What was a leak is now an alleged theft, with the Vancouver Police Department now getting involved in the city's ongoing $100-million bailout saga.

The VPD today confirmed it will conduct an investigation into an Oct. 14 meeting in which city council reportedly authorized a $100-million loan to the developers of the city's Olympic Village.

"The Vancouver Police have been asked to investigate the alleged theft of documents from an October 14th meeting at Vancouver city hall," VPD Const. Tim Fanning wrote in a short news release today.

Vancouver Mayor Sam Sullivan said he asked VPD Chief Const. Jim Chu to investigate “the internal theft of an important classified document.”

“I’m quite concerned that this document may have been leaked to try to affect the election,” Sullivan said."

On Monday, NPA Coun. and mayoral candidate Peter Ladner confirmed his copy of a sensitive city document had been found on the desk of his colleague, Coun. B.C. Lee, two days after the in-camera meeting.

That document is believed to be a source of a story in The Globe and Mail that alleged council had authorized the $100-million loan, which is still unconfirmed by the city.

"B.C. Lee and I have been set up," Ladner said Monday.

All those involved in in-camera meetings, including the mayor, city councillors and senior city staff, are expected to keep discussions private.

Instead, some details were leaked to Globe columnist Gary Mason, who wrote an anonymously-sourced story that, with just days to go before the Nov. 15 election, has overshadowed the campaign.

The NPA's Ladner, as chair of the city's finance committee, appears to have taken the most punches after the controversy emerged. The NPA-led council has refused calls to publicize details of the meeting.

On the other hand, opposition party Vision Vancouver appears to have benefited most from the story by calling for full public disclosure of the meeting, although the decision made at the Oct. 14 meeting was unanimous and Vision Coun. Raymond Louie sits as the vice-chair on the finance committee.

However, former Vision/COPE mayor Larry Campbell and former NPA mayor Philip Owen have both defended the decision being made behind closed doors.

"[The public thinks] it's been a secret deal. And it's not," Owen told The Tyee.ca Tuesday. "It's a standard process when you are dealing with property in the Property Endowment Fund."

Said Campbell, "If I was mayor, I'd be asking for a criminal investigation" into who leaked the document to the press.

Irwin Loy reports for Vancouver's 24 hours.

### [Task goal]
According to the excerpted text on the Vancouver city hall document leak, on whose desk was Peter Ladner's copy of the sensitive city document found?

### [Data shown]
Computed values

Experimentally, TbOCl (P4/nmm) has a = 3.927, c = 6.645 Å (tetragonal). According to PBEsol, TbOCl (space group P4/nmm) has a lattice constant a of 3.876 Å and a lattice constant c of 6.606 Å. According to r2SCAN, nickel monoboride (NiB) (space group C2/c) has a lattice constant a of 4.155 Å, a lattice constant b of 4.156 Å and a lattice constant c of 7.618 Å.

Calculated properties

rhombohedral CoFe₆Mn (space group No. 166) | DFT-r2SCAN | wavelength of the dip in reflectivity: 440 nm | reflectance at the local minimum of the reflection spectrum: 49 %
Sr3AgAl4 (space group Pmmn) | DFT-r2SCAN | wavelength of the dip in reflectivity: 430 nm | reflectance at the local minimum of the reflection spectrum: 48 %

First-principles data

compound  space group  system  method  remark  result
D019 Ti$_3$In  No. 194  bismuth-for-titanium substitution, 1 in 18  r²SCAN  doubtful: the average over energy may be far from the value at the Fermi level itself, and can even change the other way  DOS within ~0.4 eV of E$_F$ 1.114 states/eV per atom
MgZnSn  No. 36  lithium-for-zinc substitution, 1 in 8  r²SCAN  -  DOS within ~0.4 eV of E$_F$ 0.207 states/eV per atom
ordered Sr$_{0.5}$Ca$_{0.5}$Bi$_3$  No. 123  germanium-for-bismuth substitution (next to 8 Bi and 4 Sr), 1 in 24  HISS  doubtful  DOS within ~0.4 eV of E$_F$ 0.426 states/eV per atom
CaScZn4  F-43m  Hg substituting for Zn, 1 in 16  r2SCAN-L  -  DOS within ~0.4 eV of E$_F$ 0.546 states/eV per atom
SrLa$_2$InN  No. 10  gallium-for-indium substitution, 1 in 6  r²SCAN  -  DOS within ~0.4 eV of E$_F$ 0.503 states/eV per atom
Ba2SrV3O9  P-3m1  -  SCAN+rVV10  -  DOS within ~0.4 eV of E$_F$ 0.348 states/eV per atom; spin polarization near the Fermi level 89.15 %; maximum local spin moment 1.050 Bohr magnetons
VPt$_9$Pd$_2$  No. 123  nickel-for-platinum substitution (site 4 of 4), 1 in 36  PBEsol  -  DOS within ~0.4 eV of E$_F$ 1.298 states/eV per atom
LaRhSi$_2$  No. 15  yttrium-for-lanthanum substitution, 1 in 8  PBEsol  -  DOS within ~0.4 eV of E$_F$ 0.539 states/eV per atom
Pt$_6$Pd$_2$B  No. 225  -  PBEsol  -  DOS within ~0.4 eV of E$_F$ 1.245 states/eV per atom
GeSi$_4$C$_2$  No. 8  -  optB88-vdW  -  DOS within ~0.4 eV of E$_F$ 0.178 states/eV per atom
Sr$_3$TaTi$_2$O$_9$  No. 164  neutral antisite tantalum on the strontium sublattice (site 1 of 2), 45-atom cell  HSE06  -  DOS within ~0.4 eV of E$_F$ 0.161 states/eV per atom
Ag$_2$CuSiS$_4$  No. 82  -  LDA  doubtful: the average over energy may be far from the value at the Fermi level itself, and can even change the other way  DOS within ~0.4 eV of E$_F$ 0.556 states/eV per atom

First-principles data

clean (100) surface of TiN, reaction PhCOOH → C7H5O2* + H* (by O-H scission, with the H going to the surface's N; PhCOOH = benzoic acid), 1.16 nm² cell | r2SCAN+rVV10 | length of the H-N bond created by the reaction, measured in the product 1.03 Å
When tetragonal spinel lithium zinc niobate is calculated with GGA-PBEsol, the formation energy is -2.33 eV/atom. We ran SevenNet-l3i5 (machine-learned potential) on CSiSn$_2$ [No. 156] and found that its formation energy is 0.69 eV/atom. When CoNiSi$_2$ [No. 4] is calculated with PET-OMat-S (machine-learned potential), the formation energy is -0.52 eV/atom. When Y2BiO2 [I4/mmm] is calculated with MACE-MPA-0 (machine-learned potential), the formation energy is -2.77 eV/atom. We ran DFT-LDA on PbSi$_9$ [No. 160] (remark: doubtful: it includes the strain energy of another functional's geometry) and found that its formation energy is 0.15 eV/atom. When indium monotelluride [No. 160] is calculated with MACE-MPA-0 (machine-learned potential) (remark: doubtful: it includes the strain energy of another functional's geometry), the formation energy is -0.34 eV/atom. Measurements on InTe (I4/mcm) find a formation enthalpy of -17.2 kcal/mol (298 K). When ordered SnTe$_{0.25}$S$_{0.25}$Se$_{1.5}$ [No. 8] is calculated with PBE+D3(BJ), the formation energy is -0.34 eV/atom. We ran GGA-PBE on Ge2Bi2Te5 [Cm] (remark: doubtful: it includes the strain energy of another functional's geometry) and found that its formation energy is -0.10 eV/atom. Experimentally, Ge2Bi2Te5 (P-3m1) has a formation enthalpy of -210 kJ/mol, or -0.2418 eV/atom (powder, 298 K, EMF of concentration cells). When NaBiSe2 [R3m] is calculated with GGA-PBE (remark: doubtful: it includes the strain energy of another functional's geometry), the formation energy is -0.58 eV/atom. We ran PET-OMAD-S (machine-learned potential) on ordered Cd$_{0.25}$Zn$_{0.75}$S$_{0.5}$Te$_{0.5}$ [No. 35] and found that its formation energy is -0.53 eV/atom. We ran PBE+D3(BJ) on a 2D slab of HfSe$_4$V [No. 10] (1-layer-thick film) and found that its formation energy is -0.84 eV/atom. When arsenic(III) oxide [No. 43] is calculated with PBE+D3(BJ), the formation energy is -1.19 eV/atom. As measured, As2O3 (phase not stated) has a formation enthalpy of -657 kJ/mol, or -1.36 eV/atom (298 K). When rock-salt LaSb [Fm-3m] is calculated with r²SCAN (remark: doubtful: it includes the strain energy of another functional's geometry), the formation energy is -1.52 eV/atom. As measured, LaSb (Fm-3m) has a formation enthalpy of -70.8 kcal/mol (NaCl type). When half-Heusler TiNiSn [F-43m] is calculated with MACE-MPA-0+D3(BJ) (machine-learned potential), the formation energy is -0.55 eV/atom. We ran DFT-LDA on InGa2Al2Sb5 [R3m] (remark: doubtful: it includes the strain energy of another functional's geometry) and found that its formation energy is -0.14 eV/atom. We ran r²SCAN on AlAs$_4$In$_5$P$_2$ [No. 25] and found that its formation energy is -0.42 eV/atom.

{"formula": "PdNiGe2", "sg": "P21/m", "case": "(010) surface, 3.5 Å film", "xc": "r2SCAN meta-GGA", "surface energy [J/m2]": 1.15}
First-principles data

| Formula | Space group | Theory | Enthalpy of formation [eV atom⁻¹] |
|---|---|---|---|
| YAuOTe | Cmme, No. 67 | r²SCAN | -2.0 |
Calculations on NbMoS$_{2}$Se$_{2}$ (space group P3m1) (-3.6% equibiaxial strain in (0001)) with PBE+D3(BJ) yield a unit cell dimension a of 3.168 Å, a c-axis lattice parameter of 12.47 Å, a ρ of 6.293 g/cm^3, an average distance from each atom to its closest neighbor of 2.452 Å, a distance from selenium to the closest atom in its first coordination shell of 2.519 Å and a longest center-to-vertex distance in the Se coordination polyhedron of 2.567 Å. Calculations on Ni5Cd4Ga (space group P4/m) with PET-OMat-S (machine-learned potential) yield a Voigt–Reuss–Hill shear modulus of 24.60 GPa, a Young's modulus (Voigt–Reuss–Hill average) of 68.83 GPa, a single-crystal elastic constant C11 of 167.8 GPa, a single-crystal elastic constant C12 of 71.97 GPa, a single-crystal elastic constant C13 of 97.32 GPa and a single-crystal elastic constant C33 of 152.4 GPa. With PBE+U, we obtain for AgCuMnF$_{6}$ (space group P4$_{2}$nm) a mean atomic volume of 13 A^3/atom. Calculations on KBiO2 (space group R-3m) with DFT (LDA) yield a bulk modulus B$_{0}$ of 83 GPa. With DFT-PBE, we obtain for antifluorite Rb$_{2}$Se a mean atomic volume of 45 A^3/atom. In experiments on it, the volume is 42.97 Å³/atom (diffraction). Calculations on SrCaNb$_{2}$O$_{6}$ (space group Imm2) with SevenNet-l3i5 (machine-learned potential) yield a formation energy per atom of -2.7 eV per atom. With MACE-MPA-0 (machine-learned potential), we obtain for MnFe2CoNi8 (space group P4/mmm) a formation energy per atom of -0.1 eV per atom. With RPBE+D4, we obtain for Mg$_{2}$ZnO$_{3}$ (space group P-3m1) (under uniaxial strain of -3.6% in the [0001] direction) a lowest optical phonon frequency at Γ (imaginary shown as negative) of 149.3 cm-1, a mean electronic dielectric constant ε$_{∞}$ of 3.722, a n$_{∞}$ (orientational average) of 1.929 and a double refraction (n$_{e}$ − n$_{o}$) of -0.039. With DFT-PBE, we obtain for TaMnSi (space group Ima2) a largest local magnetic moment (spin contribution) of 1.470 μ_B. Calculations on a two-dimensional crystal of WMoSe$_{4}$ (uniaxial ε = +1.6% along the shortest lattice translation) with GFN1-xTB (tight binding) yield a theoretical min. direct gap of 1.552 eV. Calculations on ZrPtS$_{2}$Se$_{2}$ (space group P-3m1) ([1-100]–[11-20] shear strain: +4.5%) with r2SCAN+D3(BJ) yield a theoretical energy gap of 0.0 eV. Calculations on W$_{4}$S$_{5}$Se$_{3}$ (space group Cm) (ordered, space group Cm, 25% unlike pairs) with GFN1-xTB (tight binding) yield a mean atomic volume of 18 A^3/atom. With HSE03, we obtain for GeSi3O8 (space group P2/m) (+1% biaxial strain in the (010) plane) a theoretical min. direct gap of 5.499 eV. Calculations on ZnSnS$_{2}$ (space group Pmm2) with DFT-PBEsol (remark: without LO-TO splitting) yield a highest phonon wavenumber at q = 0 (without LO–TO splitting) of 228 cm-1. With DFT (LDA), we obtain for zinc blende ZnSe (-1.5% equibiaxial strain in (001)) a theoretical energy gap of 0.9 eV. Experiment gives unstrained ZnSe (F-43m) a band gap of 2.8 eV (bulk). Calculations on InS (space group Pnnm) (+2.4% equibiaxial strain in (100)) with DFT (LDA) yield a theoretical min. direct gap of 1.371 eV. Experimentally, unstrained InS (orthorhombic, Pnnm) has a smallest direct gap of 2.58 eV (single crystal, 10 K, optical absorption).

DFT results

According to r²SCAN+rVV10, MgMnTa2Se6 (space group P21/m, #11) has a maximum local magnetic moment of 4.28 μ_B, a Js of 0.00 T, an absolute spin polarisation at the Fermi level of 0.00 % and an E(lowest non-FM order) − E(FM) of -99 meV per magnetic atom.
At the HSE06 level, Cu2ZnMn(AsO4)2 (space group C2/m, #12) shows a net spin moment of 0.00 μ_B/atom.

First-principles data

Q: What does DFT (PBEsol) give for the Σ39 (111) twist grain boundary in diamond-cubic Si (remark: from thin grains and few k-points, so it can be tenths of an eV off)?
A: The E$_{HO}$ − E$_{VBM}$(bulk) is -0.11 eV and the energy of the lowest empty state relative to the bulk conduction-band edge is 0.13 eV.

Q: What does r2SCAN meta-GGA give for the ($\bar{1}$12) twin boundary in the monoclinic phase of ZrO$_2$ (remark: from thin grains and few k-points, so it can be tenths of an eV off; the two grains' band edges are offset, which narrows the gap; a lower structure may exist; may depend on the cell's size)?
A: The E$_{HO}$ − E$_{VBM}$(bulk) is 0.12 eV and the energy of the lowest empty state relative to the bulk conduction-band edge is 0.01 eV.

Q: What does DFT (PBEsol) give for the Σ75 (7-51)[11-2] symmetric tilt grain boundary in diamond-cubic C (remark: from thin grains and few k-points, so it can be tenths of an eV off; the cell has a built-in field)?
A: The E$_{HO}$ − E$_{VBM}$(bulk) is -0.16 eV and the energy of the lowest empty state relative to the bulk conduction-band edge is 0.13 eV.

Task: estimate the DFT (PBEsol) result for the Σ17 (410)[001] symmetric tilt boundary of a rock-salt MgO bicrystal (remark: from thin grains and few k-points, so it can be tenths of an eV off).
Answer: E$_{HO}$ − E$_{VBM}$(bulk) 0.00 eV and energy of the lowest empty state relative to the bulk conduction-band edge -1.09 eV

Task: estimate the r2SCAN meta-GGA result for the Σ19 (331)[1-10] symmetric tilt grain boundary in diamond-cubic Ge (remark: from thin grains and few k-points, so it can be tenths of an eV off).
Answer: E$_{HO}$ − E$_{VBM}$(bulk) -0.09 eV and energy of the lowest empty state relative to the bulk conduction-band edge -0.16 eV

### [Reply]
It was found on the desk of his colleague, Coun. B.C. Lee.